First, she leaves out one massive vocational calling:  public service.  Governments are collectively one of the top employers in the developed world.  Sherman’s book says almost nothing about how millions of public employees are to use their vocational calling for the common good.  It is not hard to see why:  her argument—that we should seek to foster peace and justice in our vocations, as understood and guided by Scripture—applied to government service would lead to theocracy, or at least to an inappropriate application of Scripture to public life.

The concept of vocational calling call still be applied to government service, but it needs another layer of nuance—filtered through a post-Reformation political theology—that other vocations do not require.  Sherman simply avoids the problem by ignoring public service.  She does so because she, like Crouch and Hunter, is trying to move beyond tired debates about Christians’ involvement in politics.  I understand the fatigue, but it is an important debate to have so long as Christians work for the government—which will be, I pray, so long as our Republic lasts.  In their haste to declare the culture wars over, Christian thinkers are abandoning fellow believers who still need pastoral care and vocational guidance in the government jobs in which they’ve invested their professional lives.

Which leads to the second omission from Sherman’s book:  unpopular or controverisal causes.  Virtually every example she gives is something that would be favorably covered by a front-page in-depth feature in the New York Times.  But what about vocational stewardship for a soldier in the U.S. Army who wants to think seriously about how and which wars to fight to best honor God?  Or who is deploying to Afghanistan and wants to know if his work is genuinely contributing to peace, or simply to more war?  What about the Department of Defense official in charge of Guantanamo Bay?  What about the legislator called on to cast votes on abortion and gay marriage?  These are controversial topics on which people disagree strongly and which often provoke opposition by the world.  Sherman does not give a single example of Christians who, in their effort to spread peace and justice through their vocations, discover that they disagree on what that peace and justice should look like—nor any examples of Christians who encounter persecution rather than admiration for their efforts.  For her, apparently, the definition of justice is unproblematic and popular.  If so, she should run for office.
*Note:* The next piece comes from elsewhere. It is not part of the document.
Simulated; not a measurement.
{"material": "In(101) on MoSi₂(001) (molybdenum disilicide structure)", "family": "metal films on silicides and a germanide", "design": {"metal": "In(101)", "substrate": "MoSi2(001)"}, "interface": "In(101) on MoSi₂(001) (molybdenum disilicide structure)", "metal_structure": "body-centred tetragonal", "model": "A clean film on a clean face, at 0 K. It is strained to a common cell with at least six of its atoms to a layer, and never to a smaller one or a multiple of that, even where the two lattices match, so it usually meets the face at many different sites. The work of adhesion is the work to part them, or twice the metal's surface energy if that is less. The contact angle follows from it by the Young–Dupré equation.", "method": "r²SCAN+rVV10 with PAW at 450 eV, in the DFT code. The learned potential PET-MAD searched for the face's reconstruction and the film's placing, and DFT relaxed the lowest that it found, with the ceramic's lower half held and the film's outer layers rigid. There is no dipole correction. Each material's crystal and surface energy, and an insulator's band edges, were calculated once beforehand, and aren't among this design's timed runs.", "check_against_measurements": {"summary": "No measurement of wetting was found for these crystals, so the values are unchecked. On insulating oxides and halides, the same method's changes were 0.73 J/m² off, against 0.84 for predicting none.", "properties": {}}, "work_of_adhesion_J_per_m2": 1.03, "work_to_part_J_per_m2": 1.69, "work_to_part_before_sides_relax_J_per_m2": 1.83, "work_to_part_by_PET_MAD_J_per_m2": 1.04, "given_back_as_sides_relax_J_per_m2": {"film": 0.12, "ceramic": 0.03}, "contact_angle_degrees": 0, "metal_surface_energy_J_per_m2": 0.52, "ceramic_surface_energy_mean_of_both_faces_J_per_m2": 2.74, "first_layer_above_highest_ceramic_atom_angstrom": 2.32, "first_layer_to_nearest_ceramic_atom": {"In–Si": {"least_angstrom": 2.68, "mean_angstrom": 2.75, "film_atoms": 9, "film_atoms_near_the_least": 9, "near_means_within_angstrom": 0.35}, "In–Mo": {"least_angstrom": 3.08, "mean_angstrom": 3.81, "film_atoms": 9, "film_atoms_near_the_least": 2, "near_means_within_angstrom": 0.35}}, "in_the_top_angstrom_of_a_cell_of_the_bare_face": "1 Si", "area_angstrom2": 81.8, "film_principal_strains": [0.0243, -0.0664], "angle_as_laid_between_film_shortest_in_plane_bond_and_face_shortest_repeat_degrees": 45.0, "k_mesh": [3, 3, 1], "crystals": ["MoSi₂ is indexed in I4/mmm, with a = 3.197 Å, c = 7.811 Å, as DFT relaxed it. It started from the Crystallography Open Database's entry 1010282, which PET-MAD relaxed first."], "structure_relaxed_by_PET_MAD": {"cell_angstrom": [[-6.393, 6.393, 0.0], [-3.197, -9.59, 0.0], [0.0, 0.0, 32.194]], "elements": ["Si", "Si", "Si", "Si", "Si", "Si", "Si", "Si", "Mo", "Mo", "Mo", "Mo", "Mo", "Mo", "Mo", "Mo", "Si", "Si", "Si", "Si", "Si", "Si", "Si", "Si", "Si", "Si", "Si", "Si", "Si", "Si", "Si", "Si", "Mo", "Mo", "Mo", "Mo", "Mo", "Mo", "Mo", "Mo", "Si", "Si", "Si", "Si", "Si", "Si", "Si", "Si", "Si", "Si", "Si", "Si", "Si", "Si", "Si", "Si", "Mo", "Mo", "Mo", "Mo", "Mo", "Mo", "Mo", "Mo", "Si", "Si", "Si", "Si", "Si", "Si", "Si", "Si", "In", "In", "In", "In", "In", "In", "In", "In", "In", "In", "In", "In", "In", "In", "In", "In", "In", "In", "In", "In", "In", "In", "In", "In", "In", "In", "In", "In", "In", "In", "In", "In", "In", "In", "In", "In"], "positions_angstrom": [[-4.795, -1.598, 5.5], [-4.795, 1.599, 5.5], [-7.992, -4.795, 5.5], [-1.598, -4.795, 5.5], [-1.598, -1.598, 5.5], [-4.795, -7.992, 5.5], [-4.795, -4.795, 5.5], [-7.992, -1.598, 5.5], [-6.393, -3.196, 6.724], [-6.393, 0.0, 6.724], [-6.393, 3.197, 6.724], [-3.197, -6.393, 6.724], [-3.197, -3.196, 6.724], [-3.197, 0.0, 6.724], [-6.393, -6.393, 6.724], [-3.197, -9.59, 6.724], [-4.795, -1.598, 8.0], [-4.795, 1.599, 8.0], [-7.992, -4.795, 8.0], [-7.992, 1.599, 8.0], [-1.598, -1.598, 8.0], [-4.795, -7.992, 8.0], [-4.795, -4.795, 8.0], [-7.992, -1.598, 8.0], [-6.393, -3.196, 9.302], [-6.393, 0.0, 9.302], [-6.393, 3.197, 9.302], [-3.196, -6.393, 9.302], [-3.196, -3.196, 9.302], [-3.196, 0.0, 9.302], [-6.393, -6.393, 9.302], [-9.59, -3.196, 9.302], [-4.795, -1.598, 10.603], [-4.795, 1.598, 10.603], [-4.795, 4.795, 10.603], [-1.598, -4.795, 10.603], [-1.598, -1.598, 10.603], [-1.598, 1.598, 10.603], [-4.795, -4.795, 10.603], [-7.992, -1.598, 10.603], [-6.394, -3.197, 11.887], [-6.394, -0.0, 11.884], [-6.393, 3.197, 11.885], [-3.199, -6.393, 11.889], [-3.197, -3.196, 11.887], [-3.197, 0.001, 11.891], [-6.393, -6.394, 11.89], [-9.592, -3.194, 11.888], [-4.795, -1.6, 13.184], [-4.79, 1.599, 13.195], [-7.987, -4.796, 13.194], [-7.992, 1.596, 13.188], [-1.599, -1.596, 13.185], [-4.799, -7.987, 13.211], [-4.796, -4.802, 13.205], [-8.0, -1.598, 13.193], [-6.398, -3.199, 14.453], [-6.399, -0.009, 14.431], [-6.386, 3.205, 14.438], [-3.197, -6.389, 14.511], [-3.193, -3.194, 14.448], [-3.205, -0.008, 14.459], [-6.398, -6.398, 14.523], [-9.594, -3.194, 14.458], [-4.806, -1.624, 15.717], [-4.837, 1.572, 15.736], [-8.021, -4.763, 15.747], [-7.949, 1.64, 15.721], [-1.588, -1.604, 15.719], [-4.777, -8.029, 15.755], [-4.811, -4.759, 15.751], [-7.976, -1.616, 15.743], [-4.797, -3.587, 18.314], [-4.228, -0.253, 18.078], [-6.492, -6.461, 17.638], [-3.045, -6.144, 17.608], [-1.919, -2.309, 18.341], [-4.485, -8.802, 18.417], [-7.119, -1.602, 18.382], [-6.496, 1.737, 18.166], [-8.518, -4.347, 18.449], [-4.615, -0.662, 21.238], [-3.547, 2.479, 20.708], [-5.678, -4.08, 21.288], [-2.61, -2.915, 21.228], [-1.442, 0.373, 21.409], [-3.502, -6.146, 20.662], [-6.837, 1.352, 21.236], [-5.75, 4.486, 21.313], [-7.803, -1.873, 21.326], [-5.991, -2.109, 23.995], [-4.925, 1.087, 23.995], [-7.057, -5.306, 23.995], [-3.86, -4.24, 23.995], [-2.794, -1.044, 23.995], [-4.925, -7.437, 23.995], [-8.122, 0.022, 23.995], [-7.057, 3.218, 23.995], [-9.188, -3.175, 23.995], [-4.077, -2.327, 26.694], [-3.011, 0.87, 26.694], [-5.143, -5.523, 26.694], [-1.946, -4.458, 26.694], [-0.88, -1.261, 26.694], [-3.011, -7.654, 26.694], [-6.208, -0.195, 26.694], [-5.143, 3.001, 26.694], [-7.274, -3.392, 26.694]]}, "structure_relaxed_by_DFT": {"cell_angstrom": [[-6.393, 6.393, 0.0], [-3.197, -9.59, 0.0], [0.0, 0.0, 32.194]], "elements": ["Si", "Si", "Si", "Si", "Si", "Si", "Si", "Si", "Mo", "Mo", "Mo", "Mo", "Mo", "Mo", "Mo", "Mo", "Si", "Si", "Si", "Si", "Si", "Si", "Si", "Si", "Si", "Si", "Si", "Si", "Si", "Si", "Si", "Si", "Mo", "Mo", "Mo", "Mo", "Mo", "Mo", "Mo", "Mo", "Si", "Si", "Si", "Si", "Si", "Si", "Si", "Si", "Si", "Si", "Si", "Si", "Si", "Si", "Si", "Si", "Mo", "Mo", "Mo", "Mo", "Mo", "Mo", "Mo", "Mo", "Si", "Si", "Si", "Si", "Si", "Si", "Si", "Si", "In", "In", "In", "In", "In", "In", "In", "In", "In", "In", "In", "In", "In", "In", "In", "In", "In", "In", "In", "In", "In", "In", "In", "In", "In", "In", "In", "In", "In", "In", "In", "In", "In", "In", "In", "In"], "positions_angstrom": [[-4.795, -1.598, 5.5], [-4.795, 1.599, 5.5], [-7.992, -4.795, 5.5], [-1.598, -4.795, 5.5], [-1.598, -1.598, 5.5], [-4.795, -7.992, 5.5], [-4.795, -4.795, 5.5], [-7.992, -1.598, 5.5], [-6.393, -3.196, 6.724], [-6.393, 0.0, 6.724], [-6.393, 3.197, 6.724], [-3.197, -6.393, 6.724], [-3.197, -3.196, 6.724], [-3.197, 0.0, 6.724], [-6.393, -6.393, 6.724], [-3.197, -9.59, 6.724], [-4.795, -1.598, 8.0], [-4.795, 1.599, 8.0], [-7.992, -4.795, 8.0], [-7.992, 1.599, 8.0], [-1.598, -1.598, 8.0], [-4.795, -7.992, 8.0], [-4.795, -4.795, 8.0], [-7.992, -1.598, 8.0], [-6.393, -3.196, 9.302], [-6.393, 0.0, 9.302], [-6.393, 3.197, 9.302], [-3.196, -6.393, 9.302], [-3.196, -3.196, 9.302], [-3.196, 0.0, 9.302], [-6.393, -6.393, 9.302], [-9.59, -3.196, 9.302], [-4.795, -1.598, 10.603], [-4.795, 1.598, 10.603], [-4.795, 4.795, 10.603], [-1.598, -4.795, 10.603], [-1.598, -1.598, 10.603], [-1.598, 1.598, 10.603], [-4.795, -4.795, 10.603], [-7.992, -1.598, 10.603], [-6.394, -3.198, 11.897], [-6.396, -0.002, 11.892], [-6.394, 3.198, 11.892], [-3.202, -6.395, 11.9], [-3.199, -3.199, 11.896], [-3.198, 0.0, 11.901], [-6.393, -6.394, 11.9], [-9.593, -3.197, 11.901], [-4.796, -1.598, 13.203], [-4.795, 1.598, 13.209], [-7.996, -4.795, 13.213], [-7.995, 1.592, 13.202], [-1.607, -1.599, 13.207], [-4.801, -7.994, 13.232], [-4.8, -4.799, 13.225], [-7.999, -1.598, 13.216], [-6.392, -3.201, 14.481], [-6.401, -0.002, 14.456], [-6.392, 3.195, 14.457], [-3.2, -6.378, 14.565], [-3.191, -3.2, 14.477], [-3.221, -0.011, 14.509], [-6.402, -6.407, 14.575], [-9.602, -3.196, 14.496], [-4.812, -1.625, 15.722], [-4.848, 1.591, 15.741], [-8.026, -4.784, 15.748], [-7.949, 1.62, 15.722], [-1.603, -1.627, 15.73], [-4.775, -8.012, 15.772], [-4.824, -4.763, 15.771], [-7.976, -1.602, 15.753], [-4.879, -3.623, 18.272], [-4.158, -0.346, 17.997], [-6.535, -6.48, 17.651], [-3.058, -6.157, 17.642], [-1.994, -2.544, 18.216], [-4.536, -8.903, 18.314], [-7.086, -1.598, 18.329], [-6.425, 1.642, 18.103], [-8.632, -4.347, 18.336], [-4.571, -0.658, 21.054], [-3.567, 2.531, 20.715], [-5.58, -4.069, 21.182], [-2.496, -2.828, 21.168], [-1.425, 0.438, 21.249], [-3.406, -6.122, 20.74], [-6.743, 1.446, 21.101], [-5.664, 4.637, 21.22], [-7.696, -1.83, 21.21], [-5.949, -2.082, 23.797], [-4.883, 1.115, 23.797], [-7.014, -5.278, 23.797], [-3.818, -4.213, 23.797], [-2.752, -1.016, 23.797], [-4.883, -7.409, 23.797], [-8.08, 0.05, 23.797], [-7.014, 3.246, 23.797], [-9.146, -3.147, 23.797], [-4.035, -2.299, 26.496], [-2.969, 0.898, 26.496], [-5.1, -5.495, 26.496], [-1.904, -4.43, 26.496], [-0.838, -1.233, 26.496], [-2.969, -7.626, 26.496], [-6.166, -0.168, 26.496], [-5.1, 3.029, 26.496], [-7.232, -3.364, 26.496]]}, "work_of_adhesion_is_capped": "The calculated work to part is larger than the metal's own work of cohesion, so the work of adhesion is the latter. The work to part is the interface's, and a margin of under about 0.1 J/m² doesn't settle which would break first.", "run_times": ["search of a film's placings with PET-MAD (108 atoms): 74 s on 16 vCPUs (AMD EPYC).", "r²SCAN+rVV10 relaxation of a slab, 5 runs (36 to 108 atoms): 38 to 421 s each on 16 vCPUs (AMD EPYC, Intel Xeon)."]}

In fact, working for peace and justice requires, as a first step, having an idea of what justice is, and then the courage to pursue it in the face of persecution by the world.  That, by itself, may be the largest and most difficult step for many Christians, especially those in public service.  Sherman’s otherwise excellent book gives them no guidance.

I have other quibbles.  Sherman wants to see churches take a much more proactive role fostering vocational stewardship.  I’m ambivalent:  on the one hand, I would love to receive vocational mentoring through a church sponsored program.  On the other, I never want that to detract from the church’s main mission:  to teach the Word of God.  Speaking of the Word, there is very little of it in Sherman’s argument, including few, if any, references to the numerous Proverbs on work (for example, 10:4; 12:14; 12:24; 12:27; 13:4; 16:3; 18:9; 19:5; 21:5; 24:27; and, my favorite, 22:29, to name just a few)  Finally, relegating the theology of vocation to an appendix was a poor editorial decision; that material, some of the best in the book, belonged up front.

I am a little harsh because I liked this book so much.  The idea of building “foretastes” of the Kingdom is very similar to how I’ve been describing my vocation (in public service) to myself for my entire career.  It is nice to see the idea validated by a credentialed theologian.  This was almost a very good book.